Start of Excerpt provided

Monday, April 23, 2012

An efficient linear unification algorithm

Below is a useful article I found on reocities (a mirror of the now defunct geocities) written by John Henckel and licensed as public domain. I am reposting the article on my blog in order to preserve it.

I used the described algorithm in JSUnify, a declarative CoffeeScript DSL(domain specific language) for logic programming. I will be releasing version 1.0 of JSUnify soon which will be accompanied by another blog post. In the mean time you can track JSUnify's progress on its GitHub page,

by John Henckel, 6 Feb 1997 (public domain)

Table of Contents

Source Code


Unification is a basic operation in many symbolic artificial intelligence systems. Unification is, given two first-order terms, find a substitution of the variables in the terms so that they become identical. Reference (1) gives a good introduction to unification and gives textbook algorithm for finding the most general unifier. The problem is that this algorithm has exponential worse case complexity. Other algorithms are known that have linear worse case complexity (2) but these are very complicated to implement.


I am implementing a resolution theorem proving program for a class project and I wrote a unification algorithm which has linear complexity, I think. It is easy to implement, and it has a number of extra benefits. I will use the following example. Assume w,x,y,z are variables and we want to unify f(x,t(x),z) and f(a,y,h(w,y)). First convert the terms to tree structure as follows

In the trees each variable is replaced by a number unique in the term. These trees are READ ONLY, they are not changed by the unification process and they can be refered to by many term instances in the database. This structure sharing saves a lot of storage in the theorem proving program.

End of Excerpt provided

Using the article on the linear unification algorithm, answer these questions.
1. On which site was the article found?
2. What worst-case complexity does the textbook algorithm in Reference (1) have?
3. What is each variable replaced by in the trees?

Start of Dataset

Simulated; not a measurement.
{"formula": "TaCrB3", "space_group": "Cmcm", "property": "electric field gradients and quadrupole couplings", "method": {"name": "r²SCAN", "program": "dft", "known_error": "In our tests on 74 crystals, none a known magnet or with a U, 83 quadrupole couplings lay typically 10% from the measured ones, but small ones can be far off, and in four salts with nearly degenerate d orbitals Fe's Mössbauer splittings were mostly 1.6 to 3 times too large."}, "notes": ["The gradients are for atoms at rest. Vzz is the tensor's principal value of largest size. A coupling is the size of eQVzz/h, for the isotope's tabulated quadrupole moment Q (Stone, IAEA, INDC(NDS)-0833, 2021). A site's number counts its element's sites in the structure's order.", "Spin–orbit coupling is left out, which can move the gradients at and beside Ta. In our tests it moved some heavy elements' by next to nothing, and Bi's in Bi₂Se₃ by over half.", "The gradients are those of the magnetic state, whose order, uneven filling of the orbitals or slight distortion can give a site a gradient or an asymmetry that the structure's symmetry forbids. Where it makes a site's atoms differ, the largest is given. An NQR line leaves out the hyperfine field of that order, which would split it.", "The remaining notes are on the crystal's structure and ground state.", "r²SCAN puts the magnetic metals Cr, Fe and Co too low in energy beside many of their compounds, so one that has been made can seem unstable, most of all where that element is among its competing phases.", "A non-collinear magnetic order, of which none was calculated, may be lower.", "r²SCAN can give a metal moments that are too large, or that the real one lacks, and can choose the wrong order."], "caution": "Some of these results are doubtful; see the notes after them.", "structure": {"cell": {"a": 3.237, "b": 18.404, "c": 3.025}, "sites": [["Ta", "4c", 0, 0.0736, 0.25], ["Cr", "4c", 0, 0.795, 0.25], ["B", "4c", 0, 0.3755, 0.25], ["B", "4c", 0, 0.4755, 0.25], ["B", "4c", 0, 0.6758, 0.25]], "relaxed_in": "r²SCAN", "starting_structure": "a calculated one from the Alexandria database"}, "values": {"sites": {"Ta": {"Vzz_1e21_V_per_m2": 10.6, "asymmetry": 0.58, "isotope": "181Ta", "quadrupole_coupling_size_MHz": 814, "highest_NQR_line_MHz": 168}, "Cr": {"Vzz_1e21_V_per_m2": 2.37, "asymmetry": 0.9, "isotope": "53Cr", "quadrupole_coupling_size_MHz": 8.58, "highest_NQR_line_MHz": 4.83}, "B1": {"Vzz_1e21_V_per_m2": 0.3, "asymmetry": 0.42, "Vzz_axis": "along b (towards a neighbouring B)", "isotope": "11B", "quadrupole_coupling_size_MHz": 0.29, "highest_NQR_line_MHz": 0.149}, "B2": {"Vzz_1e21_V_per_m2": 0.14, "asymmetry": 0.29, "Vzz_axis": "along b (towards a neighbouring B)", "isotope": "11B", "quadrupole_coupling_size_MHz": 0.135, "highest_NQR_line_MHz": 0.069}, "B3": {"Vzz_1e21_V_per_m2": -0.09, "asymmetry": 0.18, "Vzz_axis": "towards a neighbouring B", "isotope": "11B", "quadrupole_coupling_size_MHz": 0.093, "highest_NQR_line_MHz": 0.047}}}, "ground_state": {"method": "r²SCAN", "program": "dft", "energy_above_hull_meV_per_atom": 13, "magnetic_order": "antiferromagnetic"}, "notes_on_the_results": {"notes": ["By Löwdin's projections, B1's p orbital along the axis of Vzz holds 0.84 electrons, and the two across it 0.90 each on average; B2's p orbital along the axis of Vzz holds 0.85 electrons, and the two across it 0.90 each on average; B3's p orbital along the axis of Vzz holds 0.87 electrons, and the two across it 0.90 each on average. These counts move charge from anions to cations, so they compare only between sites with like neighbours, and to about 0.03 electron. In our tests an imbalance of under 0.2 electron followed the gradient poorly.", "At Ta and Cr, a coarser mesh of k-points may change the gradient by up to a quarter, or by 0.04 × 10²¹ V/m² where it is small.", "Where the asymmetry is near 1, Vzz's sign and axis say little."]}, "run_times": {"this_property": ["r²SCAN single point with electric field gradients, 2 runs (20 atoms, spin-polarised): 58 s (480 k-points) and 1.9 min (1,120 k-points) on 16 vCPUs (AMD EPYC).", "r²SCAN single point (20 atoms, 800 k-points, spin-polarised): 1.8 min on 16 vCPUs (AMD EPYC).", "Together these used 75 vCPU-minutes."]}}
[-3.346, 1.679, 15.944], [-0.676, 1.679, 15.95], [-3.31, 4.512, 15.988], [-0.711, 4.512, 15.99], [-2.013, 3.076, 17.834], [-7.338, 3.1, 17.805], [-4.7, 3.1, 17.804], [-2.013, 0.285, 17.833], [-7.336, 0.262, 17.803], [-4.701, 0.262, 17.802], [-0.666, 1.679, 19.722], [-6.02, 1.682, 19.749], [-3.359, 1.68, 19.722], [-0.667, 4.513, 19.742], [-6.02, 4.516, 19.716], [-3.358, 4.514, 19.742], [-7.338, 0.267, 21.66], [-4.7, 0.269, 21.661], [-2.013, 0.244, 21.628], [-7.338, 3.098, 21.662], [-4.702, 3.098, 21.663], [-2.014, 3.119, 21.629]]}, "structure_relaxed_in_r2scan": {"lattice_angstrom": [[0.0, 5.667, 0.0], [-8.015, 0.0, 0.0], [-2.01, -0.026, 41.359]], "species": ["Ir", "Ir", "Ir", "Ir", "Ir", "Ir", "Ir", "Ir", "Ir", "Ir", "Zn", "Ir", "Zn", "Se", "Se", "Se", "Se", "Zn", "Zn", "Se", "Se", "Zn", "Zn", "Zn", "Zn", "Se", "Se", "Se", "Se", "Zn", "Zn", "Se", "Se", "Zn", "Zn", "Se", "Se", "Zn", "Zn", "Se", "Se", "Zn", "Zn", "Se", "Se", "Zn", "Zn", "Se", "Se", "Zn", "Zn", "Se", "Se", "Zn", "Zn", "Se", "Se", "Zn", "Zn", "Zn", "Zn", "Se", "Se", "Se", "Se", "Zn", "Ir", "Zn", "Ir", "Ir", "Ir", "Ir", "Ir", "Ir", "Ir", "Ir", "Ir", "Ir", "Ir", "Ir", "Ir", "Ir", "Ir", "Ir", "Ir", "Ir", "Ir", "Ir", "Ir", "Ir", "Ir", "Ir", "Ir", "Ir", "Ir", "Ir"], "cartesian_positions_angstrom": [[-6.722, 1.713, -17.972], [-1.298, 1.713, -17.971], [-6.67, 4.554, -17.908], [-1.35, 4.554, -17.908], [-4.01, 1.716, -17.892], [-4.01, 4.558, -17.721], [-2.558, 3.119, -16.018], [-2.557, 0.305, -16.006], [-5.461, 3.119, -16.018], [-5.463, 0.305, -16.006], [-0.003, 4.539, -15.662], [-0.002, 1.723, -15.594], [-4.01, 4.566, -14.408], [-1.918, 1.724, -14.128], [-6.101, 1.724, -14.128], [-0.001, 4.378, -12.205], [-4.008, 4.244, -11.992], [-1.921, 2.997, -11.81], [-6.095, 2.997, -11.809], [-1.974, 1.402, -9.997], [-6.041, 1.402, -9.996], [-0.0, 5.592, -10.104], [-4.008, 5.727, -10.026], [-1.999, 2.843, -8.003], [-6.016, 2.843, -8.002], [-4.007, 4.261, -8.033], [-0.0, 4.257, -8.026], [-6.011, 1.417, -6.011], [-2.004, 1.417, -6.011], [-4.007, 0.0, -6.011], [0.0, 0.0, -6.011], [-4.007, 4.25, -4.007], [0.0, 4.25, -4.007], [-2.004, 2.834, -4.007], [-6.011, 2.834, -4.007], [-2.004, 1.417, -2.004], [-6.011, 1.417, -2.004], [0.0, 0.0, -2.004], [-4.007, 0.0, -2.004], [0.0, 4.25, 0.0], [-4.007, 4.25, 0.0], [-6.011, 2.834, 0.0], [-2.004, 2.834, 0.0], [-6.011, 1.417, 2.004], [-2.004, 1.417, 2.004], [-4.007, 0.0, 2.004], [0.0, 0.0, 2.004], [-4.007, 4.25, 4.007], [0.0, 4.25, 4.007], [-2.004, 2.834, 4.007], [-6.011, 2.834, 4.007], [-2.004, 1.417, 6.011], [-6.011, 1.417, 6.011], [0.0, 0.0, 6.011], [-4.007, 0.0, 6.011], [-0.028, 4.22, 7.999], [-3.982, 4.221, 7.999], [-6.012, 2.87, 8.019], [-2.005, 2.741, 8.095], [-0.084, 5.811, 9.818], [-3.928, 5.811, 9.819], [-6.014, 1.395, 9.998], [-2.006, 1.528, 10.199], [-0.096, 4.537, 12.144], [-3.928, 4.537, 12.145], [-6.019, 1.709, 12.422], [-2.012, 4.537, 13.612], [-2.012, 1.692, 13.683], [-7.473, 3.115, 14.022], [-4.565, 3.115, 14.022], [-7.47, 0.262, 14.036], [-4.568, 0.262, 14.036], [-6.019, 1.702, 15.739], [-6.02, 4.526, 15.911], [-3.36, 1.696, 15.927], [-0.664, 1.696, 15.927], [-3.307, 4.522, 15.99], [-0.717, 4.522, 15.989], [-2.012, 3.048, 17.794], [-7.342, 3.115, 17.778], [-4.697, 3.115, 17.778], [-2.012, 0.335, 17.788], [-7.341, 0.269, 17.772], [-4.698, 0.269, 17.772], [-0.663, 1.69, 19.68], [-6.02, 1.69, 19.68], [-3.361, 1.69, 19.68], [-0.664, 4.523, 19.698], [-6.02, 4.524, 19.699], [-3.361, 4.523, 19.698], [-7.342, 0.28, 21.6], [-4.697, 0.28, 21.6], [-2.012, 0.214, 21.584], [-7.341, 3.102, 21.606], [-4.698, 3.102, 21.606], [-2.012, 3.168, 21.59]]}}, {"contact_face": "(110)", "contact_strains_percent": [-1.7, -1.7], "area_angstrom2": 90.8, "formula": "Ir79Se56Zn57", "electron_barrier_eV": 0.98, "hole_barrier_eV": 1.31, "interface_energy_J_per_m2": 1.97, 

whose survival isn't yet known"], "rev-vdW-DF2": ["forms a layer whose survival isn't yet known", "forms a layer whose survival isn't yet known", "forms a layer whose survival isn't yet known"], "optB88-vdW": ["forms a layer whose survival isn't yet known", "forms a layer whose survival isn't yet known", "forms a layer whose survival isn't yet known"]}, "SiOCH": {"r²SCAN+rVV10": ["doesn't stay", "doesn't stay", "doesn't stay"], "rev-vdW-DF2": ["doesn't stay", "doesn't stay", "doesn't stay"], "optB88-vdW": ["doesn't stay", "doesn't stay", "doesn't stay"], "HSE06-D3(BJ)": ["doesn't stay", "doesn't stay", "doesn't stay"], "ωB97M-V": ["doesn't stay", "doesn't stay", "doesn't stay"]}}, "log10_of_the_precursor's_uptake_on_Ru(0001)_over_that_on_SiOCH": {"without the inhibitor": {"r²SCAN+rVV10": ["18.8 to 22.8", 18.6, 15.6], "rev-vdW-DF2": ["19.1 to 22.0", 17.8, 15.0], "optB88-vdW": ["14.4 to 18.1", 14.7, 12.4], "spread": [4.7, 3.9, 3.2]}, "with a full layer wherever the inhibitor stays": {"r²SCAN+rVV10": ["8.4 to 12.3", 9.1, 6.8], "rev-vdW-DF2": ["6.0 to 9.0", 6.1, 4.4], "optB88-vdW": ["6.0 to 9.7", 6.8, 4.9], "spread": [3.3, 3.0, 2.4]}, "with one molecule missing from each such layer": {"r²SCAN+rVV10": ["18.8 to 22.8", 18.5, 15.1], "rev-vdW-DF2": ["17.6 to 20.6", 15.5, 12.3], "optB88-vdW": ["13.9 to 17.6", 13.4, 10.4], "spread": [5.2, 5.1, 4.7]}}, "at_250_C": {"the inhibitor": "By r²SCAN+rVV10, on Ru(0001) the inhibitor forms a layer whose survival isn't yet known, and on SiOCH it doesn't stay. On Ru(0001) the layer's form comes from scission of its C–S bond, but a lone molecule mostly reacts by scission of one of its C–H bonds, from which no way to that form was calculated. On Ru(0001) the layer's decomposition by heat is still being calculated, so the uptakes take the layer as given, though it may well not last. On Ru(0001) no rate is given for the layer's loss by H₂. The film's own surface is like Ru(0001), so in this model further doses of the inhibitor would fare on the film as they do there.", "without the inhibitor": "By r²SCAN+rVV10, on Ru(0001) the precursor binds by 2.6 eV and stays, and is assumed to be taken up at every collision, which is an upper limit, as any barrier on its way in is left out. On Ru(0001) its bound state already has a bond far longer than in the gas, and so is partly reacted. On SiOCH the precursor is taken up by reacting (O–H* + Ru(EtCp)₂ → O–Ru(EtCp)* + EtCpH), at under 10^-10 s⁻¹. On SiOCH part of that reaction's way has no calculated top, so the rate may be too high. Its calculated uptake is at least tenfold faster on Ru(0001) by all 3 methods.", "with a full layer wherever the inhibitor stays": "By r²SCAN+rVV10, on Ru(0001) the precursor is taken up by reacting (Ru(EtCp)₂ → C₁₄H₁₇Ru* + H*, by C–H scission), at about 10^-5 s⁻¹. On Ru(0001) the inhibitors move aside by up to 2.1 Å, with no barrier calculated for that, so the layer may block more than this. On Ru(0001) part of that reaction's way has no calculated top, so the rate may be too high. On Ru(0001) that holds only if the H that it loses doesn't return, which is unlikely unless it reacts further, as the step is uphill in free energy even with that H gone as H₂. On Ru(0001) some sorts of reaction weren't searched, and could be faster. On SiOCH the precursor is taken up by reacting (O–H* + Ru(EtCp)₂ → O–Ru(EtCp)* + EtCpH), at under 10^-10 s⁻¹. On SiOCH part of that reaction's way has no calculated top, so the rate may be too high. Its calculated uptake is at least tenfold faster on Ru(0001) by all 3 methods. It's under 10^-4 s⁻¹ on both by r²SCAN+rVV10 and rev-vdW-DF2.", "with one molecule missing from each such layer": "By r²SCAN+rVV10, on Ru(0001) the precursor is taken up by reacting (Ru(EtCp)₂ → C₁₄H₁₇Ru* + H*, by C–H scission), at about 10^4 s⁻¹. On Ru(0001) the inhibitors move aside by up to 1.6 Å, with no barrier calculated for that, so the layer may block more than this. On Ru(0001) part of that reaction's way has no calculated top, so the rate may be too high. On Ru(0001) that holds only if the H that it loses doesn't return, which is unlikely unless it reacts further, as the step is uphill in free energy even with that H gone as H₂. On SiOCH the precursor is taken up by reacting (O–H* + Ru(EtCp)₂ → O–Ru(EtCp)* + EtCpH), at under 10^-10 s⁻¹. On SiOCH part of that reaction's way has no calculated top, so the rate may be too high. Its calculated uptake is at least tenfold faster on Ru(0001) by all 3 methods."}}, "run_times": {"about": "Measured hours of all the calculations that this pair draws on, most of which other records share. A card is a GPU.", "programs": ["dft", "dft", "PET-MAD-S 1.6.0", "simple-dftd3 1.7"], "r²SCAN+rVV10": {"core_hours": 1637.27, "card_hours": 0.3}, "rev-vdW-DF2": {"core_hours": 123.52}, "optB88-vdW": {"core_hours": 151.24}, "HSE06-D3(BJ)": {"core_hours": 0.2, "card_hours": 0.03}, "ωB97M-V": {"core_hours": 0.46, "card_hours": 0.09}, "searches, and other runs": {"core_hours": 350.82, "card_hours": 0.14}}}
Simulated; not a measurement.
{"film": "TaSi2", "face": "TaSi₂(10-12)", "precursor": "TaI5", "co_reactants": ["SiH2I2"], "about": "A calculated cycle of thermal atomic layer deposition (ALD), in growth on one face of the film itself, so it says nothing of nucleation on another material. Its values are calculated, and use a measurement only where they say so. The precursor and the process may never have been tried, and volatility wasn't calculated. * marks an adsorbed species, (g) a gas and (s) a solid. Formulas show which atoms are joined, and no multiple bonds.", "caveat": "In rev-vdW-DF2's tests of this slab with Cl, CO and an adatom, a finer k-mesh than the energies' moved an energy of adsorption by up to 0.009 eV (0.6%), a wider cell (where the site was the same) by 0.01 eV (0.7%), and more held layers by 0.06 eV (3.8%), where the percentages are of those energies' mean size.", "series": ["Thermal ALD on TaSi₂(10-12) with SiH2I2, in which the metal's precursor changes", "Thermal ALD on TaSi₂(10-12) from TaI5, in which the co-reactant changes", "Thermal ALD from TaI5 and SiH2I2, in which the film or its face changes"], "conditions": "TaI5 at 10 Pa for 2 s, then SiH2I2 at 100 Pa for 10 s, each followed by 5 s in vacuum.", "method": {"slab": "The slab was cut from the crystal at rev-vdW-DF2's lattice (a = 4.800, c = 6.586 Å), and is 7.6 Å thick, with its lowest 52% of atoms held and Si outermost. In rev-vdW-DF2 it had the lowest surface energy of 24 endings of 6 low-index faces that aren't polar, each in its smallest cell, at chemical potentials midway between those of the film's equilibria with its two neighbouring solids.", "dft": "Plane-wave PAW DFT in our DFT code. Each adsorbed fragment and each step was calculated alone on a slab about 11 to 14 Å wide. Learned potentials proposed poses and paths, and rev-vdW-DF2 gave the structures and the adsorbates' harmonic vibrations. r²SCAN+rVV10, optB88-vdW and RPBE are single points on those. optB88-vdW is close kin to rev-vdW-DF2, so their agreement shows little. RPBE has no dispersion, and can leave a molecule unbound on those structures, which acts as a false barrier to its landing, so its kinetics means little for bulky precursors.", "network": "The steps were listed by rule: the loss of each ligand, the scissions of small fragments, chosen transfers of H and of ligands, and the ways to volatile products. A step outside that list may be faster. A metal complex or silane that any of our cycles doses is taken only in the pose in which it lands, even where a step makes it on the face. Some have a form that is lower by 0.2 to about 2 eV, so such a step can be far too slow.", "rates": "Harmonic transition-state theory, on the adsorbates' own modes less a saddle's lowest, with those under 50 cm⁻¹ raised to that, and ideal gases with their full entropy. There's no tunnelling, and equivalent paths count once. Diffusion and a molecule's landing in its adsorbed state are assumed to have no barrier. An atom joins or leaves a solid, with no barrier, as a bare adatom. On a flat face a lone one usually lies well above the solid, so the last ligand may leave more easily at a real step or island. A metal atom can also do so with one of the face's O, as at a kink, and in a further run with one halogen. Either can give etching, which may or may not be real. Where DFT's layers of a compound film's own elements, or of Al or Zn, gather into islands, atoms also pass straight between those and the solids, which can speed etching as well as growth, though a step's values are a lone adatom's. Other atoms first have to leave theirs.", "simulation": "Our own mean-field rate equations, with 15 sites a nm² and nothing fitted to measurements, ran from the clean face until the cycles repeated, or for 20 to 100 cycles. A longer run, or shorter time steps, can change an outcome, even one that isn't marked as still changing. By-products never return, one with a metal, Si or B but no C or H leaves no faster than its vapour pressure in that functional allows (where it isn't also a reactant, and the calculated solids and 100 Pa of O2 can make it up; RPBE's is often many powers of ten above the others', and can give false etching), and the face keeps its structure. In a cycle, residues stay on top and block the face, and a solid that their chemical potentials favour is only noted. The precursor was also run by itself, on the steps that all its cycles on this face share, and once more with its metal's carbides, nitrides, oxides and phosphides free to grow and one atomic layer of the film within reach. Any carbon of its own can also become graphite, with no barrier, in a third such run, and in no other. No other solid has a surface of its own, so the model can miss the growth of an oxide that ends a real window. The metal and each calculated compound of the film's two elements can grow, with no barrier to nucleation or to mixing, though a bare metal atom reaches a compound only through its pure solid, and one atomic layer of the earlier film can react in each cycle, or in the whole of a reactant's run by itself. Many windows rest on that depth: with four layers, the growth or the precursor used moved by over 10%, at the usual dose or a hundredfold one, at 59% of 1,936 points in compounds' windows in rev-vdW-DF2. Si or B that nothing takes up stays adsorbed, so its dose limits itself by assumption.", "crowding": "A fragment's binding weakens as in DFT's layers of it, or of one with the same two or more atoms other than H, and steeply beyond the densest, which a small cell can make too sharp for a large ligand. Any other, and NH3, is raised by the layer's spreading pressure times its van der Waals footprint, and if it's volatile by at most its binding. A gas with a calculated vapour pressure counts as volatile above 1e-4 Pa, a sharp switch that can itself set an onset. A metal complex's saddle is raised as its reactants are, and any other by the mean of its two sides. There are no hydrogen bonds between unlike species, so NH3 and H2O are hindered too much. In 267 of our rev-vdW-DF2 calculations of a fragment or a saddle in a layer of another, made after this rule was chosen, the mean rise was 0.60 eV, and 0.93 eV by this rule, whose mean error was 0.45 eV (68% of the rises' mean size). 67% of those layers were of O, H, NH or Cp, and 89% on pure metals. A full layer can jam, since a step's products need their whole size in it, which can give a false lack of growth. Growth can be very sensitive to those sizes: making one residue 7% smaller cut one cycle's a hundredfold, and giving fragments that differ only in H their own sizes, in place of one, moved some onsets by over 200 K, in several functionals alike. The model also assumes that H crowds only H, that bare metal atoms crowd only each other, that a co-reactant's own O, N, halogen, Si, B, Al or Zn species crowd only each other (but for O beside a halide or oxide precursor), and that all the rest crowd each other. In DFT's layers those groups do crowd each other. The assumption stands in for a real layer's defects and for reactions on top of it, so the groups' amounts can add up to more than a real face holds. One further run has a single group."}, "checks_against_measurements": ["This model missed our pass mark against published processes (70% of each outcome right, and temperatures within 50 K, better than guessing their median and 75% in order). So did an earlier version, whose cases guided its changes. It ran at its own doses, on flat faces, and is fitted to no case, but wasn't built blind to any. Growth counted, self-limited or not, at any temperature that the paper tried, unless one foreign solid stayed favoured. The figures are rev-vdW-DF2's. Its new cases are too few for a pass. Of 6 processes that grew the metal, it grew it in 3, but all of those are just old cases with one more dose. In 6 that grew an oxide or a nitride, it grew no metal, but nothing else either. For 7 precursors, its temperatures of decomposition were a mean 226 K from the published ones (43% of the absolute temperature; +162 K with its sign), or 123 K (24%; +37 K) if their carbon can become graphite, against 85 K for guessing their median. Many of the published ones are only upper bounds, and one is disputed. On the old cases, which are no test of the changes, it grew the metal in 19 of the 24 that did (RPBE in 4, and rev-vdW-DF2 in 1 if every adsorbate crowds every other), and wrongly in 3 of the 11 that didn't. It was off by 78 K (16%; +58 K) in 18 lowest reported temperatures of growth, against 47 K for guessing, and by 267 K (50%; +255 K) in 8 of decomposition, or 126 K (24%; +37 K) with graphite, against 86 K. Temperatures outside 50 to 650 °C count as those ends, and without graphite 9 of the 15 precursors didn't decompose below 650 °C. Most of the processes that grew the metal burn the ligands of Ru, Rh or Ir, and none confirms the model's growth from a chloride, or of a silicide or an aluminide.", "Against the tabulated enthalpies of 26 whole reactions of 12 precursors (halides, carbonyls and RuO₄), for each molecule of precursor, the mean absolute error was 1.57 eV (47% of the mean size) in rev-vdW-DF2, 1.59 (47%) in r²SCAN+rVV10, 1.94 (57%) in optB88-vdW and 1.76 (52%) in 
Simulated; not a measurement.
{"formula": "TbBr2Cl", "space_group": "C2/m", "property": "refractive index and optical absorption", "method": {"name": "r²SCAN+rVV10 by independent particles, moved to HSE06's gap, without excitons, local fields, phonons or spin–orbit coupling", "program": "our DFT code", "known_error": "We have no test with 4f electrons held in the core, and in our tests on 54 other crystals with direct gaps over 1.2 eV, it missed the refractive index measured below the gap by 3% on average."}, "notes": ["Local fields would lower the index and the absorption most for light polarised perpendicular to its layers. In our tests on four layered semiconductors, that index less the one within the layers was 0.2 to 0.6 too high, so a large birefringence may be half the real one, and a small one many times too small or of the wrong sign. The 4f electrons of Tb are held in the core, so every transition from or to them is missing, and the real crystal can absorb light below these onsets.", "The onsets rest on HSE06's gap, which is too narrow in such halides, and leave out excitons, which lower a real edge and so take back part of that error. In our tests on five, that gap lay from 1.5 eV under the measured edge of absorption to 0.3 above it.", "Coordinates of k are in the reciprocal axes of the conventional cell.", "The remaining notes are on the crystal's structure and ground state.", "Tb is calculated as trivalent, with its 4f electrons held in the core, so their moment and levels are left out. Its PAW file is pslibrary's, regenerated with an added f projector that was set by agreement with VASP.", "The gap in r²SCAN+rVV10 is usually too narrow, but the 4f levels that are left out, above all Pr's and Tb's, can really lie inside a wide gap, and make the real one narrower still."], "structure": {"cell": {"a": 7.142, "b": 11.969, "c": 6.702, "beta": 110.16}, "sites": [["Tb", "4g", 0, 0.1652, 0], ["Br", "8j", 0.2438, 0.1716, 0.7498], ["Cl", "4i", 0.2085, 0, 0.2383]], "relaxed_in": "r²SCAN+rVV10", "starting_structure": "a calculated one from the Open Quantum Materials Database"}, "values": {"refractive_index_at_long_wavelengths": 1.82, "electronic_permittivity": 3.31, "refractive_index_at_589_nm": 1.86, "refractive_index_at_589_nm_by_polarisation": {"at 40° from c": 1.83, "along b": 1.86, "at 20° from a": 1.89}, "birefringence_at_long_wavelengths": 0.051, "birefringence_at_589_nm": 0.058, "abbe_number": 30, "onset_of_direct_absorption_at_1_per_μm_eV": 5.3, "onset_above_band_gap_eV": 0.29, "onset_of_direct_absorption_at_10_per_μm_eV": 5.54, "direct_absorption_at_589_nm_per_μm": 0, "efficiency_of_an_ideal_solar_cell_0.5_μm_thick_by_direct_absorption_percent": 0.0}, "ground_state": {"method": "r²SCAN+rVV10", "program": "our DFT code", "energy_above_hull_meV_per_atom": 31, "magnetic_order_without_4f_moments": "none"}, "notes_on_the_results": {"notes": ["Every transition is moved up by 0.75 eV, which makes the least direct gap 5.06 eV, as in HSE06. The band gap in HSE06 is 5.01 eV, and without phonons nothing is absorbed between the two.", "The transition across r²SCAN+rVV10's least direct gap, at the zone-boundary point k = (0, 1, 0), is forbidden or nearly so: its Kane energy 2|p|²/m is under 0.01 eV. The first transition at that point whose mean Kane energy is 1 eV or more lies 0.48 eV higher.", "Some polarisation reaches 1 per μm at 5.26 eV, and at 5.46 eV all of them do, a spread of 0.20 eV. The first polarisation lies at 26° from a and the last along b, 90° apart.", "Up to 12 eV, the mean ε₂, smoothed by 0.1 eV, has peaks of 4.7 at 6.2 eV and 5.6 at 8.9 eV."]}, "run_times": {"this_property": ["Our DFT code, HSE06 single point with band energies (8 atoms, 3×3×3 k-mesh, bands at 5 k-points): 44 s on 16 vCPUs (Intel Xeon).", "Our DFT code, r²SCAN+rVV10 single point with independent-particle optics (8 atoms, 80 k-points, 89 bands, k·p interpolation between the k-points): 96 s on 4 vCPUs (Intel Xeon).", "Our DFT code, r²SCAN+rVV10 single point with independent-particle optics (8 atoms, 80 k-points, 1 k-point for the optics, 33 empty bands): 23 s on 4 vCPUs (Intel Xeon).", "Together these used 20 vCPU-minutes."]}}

End of Dataset

### Result for this exercise
1. Reocities, a mirror of the now defunct geocities.
2. Exponential.
3. A number unique in the term.